PEOPLE of the State of New York, Plaintiff-Respondent, v. Juan ORTIZ, Defendant-Appellant.
Defendant appeals from a judgment convicting him of criminal sale of a controlled substance in the first degree (Penal Law § 220.43 ) and criminal possession of a controlled substance in the first and third degrees (Penal Law § 220.16; § 220.21 ). Defendant was sentenced as a second felony offender to concurrent indeterminate terms of incarceration of 17 1/212 years to life on each count of first degree sale and possession and 12 1/212 to 25 years for third degree possession.
On appeal, defendant contends that the evidence is legally insufficient and that the verdict is against the weight of the evidence on the issue whether defendant was a seller or merely an agent of the buyer; that defendant was deprived of a fair trial by the People's delay in producing the confidential informant; that defendant was deprived of a fair trial by certain evidentiary rulings; that defendant was deprived of a fair trial by Supreme Court's “deferral” of the Sandoval and Molineux rulings and by the substance of those rulings; that defendant's statement should have been suppressed as involuntary; that defendant was denied effective assistance of counsel; and that the sentence is unduly harsh or severe.
The conviction of criminal sale is supported by legally sufficient evidence and is not against the weight of the evidence. The testimony of the undercover officer, together with the audiotapes and videotapes, rebuts any agency defense and overwhelmingly establishes that defendant knowingly and unlawfully sold cocaine (see, People v. Robles, 256 A.D.2d 365, 682 N.Y.S.2d 858; People v. Nicholson, 238 A.D.2d 924, 661 N.Y.S.2d 565, lv. denied 90 N.Y.2d 908, 663 N.Y.S.2d 520, 686 N.E.2d 232; cf., People v. Bello, 92 N.Y.2d 523, 683 N.Y.S.2d 168, 705 N.E.2d 1209). Defendant's “salesmanlike” behavior included vouching repeatedly for the quality and quantity of the drugs, actively negotiating price and quantity, and personally accepting payment. Defendant's statement presented a credibility question on the issue of agency. The trier of fact did not fail to give the evidence the weight it should be accorded on that issue (see, People v. Bleakley, 69 N.Y.2d 490, 495, 515 N.Y.S.2d 761, 508 N.E.2d 672).

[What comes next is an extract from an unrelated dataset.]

orthorhombic GaAl$_7$Sb$_7$As (space group Pmm2) | HSE06 | excess enthalpy over a mechanical mixture of Pmm2 GaAl$_7$As$_8$ and Pmm2 GaAl$_7$Sb$_8$: 20.65 meV/atom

Even assuming, arguendo, that the People were required to produce the confidential informant (see generally, People v. Jenkins, 41 N.Y.2d 307, 309, 392 N.Y.S.2d 587, 360 N.E.2d 1288), we conclude that they fulfilled that obligation. Although defendant did not request production of the informant until the first day of jury selection, and although the informant was out of the country at the time, the People exercised due diligence in producing the informant within five days (see, People v. Jenkins, supra, at 309-311, 392 N.Y.S.2d 587, 360 N.E.2d 1288). The People produced the informant during defendant's case-in-chief, in time for defense counsel to call the informant as a witness. Thus, this is not a case in which the informant was unavailable to testify. After interviewing the informant, defense counsel declined to call him as a witness. Thus, it can be inferred that the informant did not possess information material and relevant to the defense (see, People v. Jenkins, supra, at 310-312, 392 N.Y.S.2d 587, 360 N.E.2d 1288; People v. Williams, 242 A.D.2d 917, 662 N.Y.S.2d 896, lv. denied 91 N.Y.2d 899, 669 N.Y.S.2d 13, 691 N.E.2d 1039), and that defendant was not prejudiced as a result of a delay in producing the informant.
The court did not improperly “defer” its Molineux and Sandoval rulings, nor did it err in the substance of those rulings. The court's Sandoval ruling was not deferred, but rather was concrete and definitive. It was balanced and in large part favorable to defendant. In reserving decision on the People's Molineux application, the court in effect held that the People would not be allowed to introduce prior bad acts of defendant as part of their case-in-chief unless defendant raised an agency or entrapment defense. Because it is well established that a defendant opens the door to Molineux evidence by putting forth such a defense (see, People v. Calvano, 30 N.Y.2d 199, 202-204, 331 N.Y.S.2d 430, 282 N.E.2d 322; People v. Sanchez, 213 A.D.2d 566, 625 N.Y.S.2d 47, lv. denied 86 N.Y.2d 784, 631 N.Y.S.2d 629, 655 N.E.2d 726; People v. Rodriguez, 193 A.D.2d 705, 706, 598 N.Y.S.2d 48, lv. denied 82 N.Y.2d 725, 602 N.Y.S.2d 823, 622 N.E.2d 324), the court's handling of the Molineux issue was proper (see, People v. Castaneda, 173 A.D.2d 349, 350, 569 N.Y.S.2d 719, lv. denied 78 N.Y.2d 963, 574 N.Y.S.2d 943, 580 N.E.2d 415; People v. Heffron, 59 A.D.2d 263, 268, 399 N.Y.S.2d 501). For the same reason, the court properly reopened the proof to allow the People to rebut the defense of agency with the aforementioned Molineux evidence. In any event, the court had discretion to vary the order of proof (see, CPL 260.30  ). We note that defendant's request for an agency charge was granted, but that defendant withdrew that request.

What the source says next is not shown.